Mysql – Nosql vs sql for genre management

dbmsmongodbMySQL

I'm looking to keep a simple database for movies, with details like Name, YearofRelease, Genre etc. The key factor is the genres entry, where a movie could fall into multiple genres. Using a sql based approach, one way is to have a separate table for each genre and enter to movie id. Using a nosql mongodb approach, the generes can be stored as an array.
From the purpose of both storing and searching by genres, what is the better approach?

Best Answer

The only real questions to mainly be considered when choosing between NoSQL and a Relational Database Management System (RDBMS) are:

  1. "Does the data have a well defined structure or is it very unstructured / variable in structure?"
  2. "Are the questions I need to ask of the data always simple?"
  3. And less important but valid: "Do I need to distribute the data across multi-nodes of servers in a cluster, or having one centralized server is sufficient?"
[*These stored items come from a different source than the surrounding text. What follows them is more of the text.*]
Compound & Space group & Case & Functional & Mean distance from As to its nearest neighbour [Å] & Mean distance from P to its nearest neighbour [Å] \\
\hline
Li$_2$Se$_2$AsPS$_2$ & Pm, No. 6 & 2 + 2 superlattice & GGA-PBEsol & 2.199 & 2.071 \\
## Ba3Au4Ge4 in Immm
r²SCAN results
ΔH_f: -0.64 eV/atom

With PBE+D3, we obtain for a CuLiCl2(11-20) slab [P3m1] (slab thickness = 3.9 Å) (remark: doubtful: it includes the strain energy of another functional's geometry) a specific surface energy of 0.27 J/m^2.

With r²SCAN, we obtain for the (0001) surface of delta-Pd2Al3 [P-3m1] (15.7 Å film) (remark: doubtful: it includes the strain energy of another functional's geometry) a specific surface energy of 1.62 J/m^2.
Computed values

We ran the study of doping limits (r²SCAN+rVV10, against HSE06's band edges) on Hg3CdTe4 in P-43m and found that its n-type doping limit below the conduction band minimum is -0.52 eV and its p-type Fermi level limit above Ev is -0.30 eV.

Simulation summary

r2SCAN+D4 gives an orthorhombic Ga₃N₂P(110) slab (#36) (10.2 Å film) an electron affinity of 3.88 eV.

DFT (LDA) gives PtS2Cl2 (C2/m) (remark: doubtful) a hole mass (harmonic mean over directions) of 0.457 m_e.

{"formula": "AlInSSe5Zn3", "sg": "R3", "xc": "DFT-HSE06", "remark": "doubtful: it includes the strain energy of another functional's geometry", "E_mix (ref. Zn3InAlSe6 and Zn3InAlS6, both R3) [meV atom⁻¹]": 5.869}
At the DFT (PBEsol) level, Ba2Ni3PdP8 (P-4m2) shows a volume of 18 Å³ per atom. According to HSE06 hybrid DFT, Pt₃ZnPbSb (P2₁/m) (remark: doubtful: it includes the strain energy of another functional's geometry) has an energy relative to the Amm2 order of -11.62 meV/atom.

| Compound | Space group | Theory | min. optical phonon freq. at Γ (imag. as negative) [1/cm] |
|---|---|---|---|
| AlMo5Nb6 | Immm | DFT-PBEsol | 135.2 |
| AlIr2W | P4/mmm | PET-MAD-S 1.6 (machine-learned potential) | 100.2 |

For #1 it sounds like you have a well structured set of data. In fact, it's a very simple structure and should be very easy to store and maintain in a RDBMS. And if you go with a RDBMS then to support multiple Genres for multiple Movies all you would need is one additional linking table (aka bridge / junction table) called MoviesGenres that would be many-to-many with Movies by storing the MovieId and GenreId, one row per combination. You wouldn't need a "separate table for each genre" to solve this, just the one additional table MoviesGenres. So if MovieABC had Genre1 and Genre4 then there would be two rows in your MoviesGenres table for the records (MovieABC, Genre1) and (MovieABC, Genre4).

For #2, that's going to be up to your use cases. If you ever want to ask more complex questions like "How many movies with 3 or more genres were released after 2020?" or "Which movies have both Genre7 and Genre9, and were released before 2000?", etc, then a RDBMS makes it much easier to query these kinds of things and probably are more efficient at doing so (generally speaking).

For #3, this just depends on the scale of your data and your preference of how to maintain the hardware behind it. If you plan to have many terabytes of data and multi-billions of rows, do you prefer to pay for a multi-node cluster to horizontally scale the data at the tradeoff that it may not always be consistently in sync across every node in the cluster, or would you prefer to centralize all the data to one main server and scale vertically as the data grows. This is kind of a moot point nowadays, since even RDBMS now exist with features to support horizontal scaling too. So unless you foresee storing a very large amount of data upfront, I wouldn't be as concerned with this question as the prior two.

In general, based on what information you have provided, my recommendation would be to use a SQL (RDBMS) solution so you have the flexibility to query it as you need in a performant manner, given the fact you have a well defined and simple structure for your data.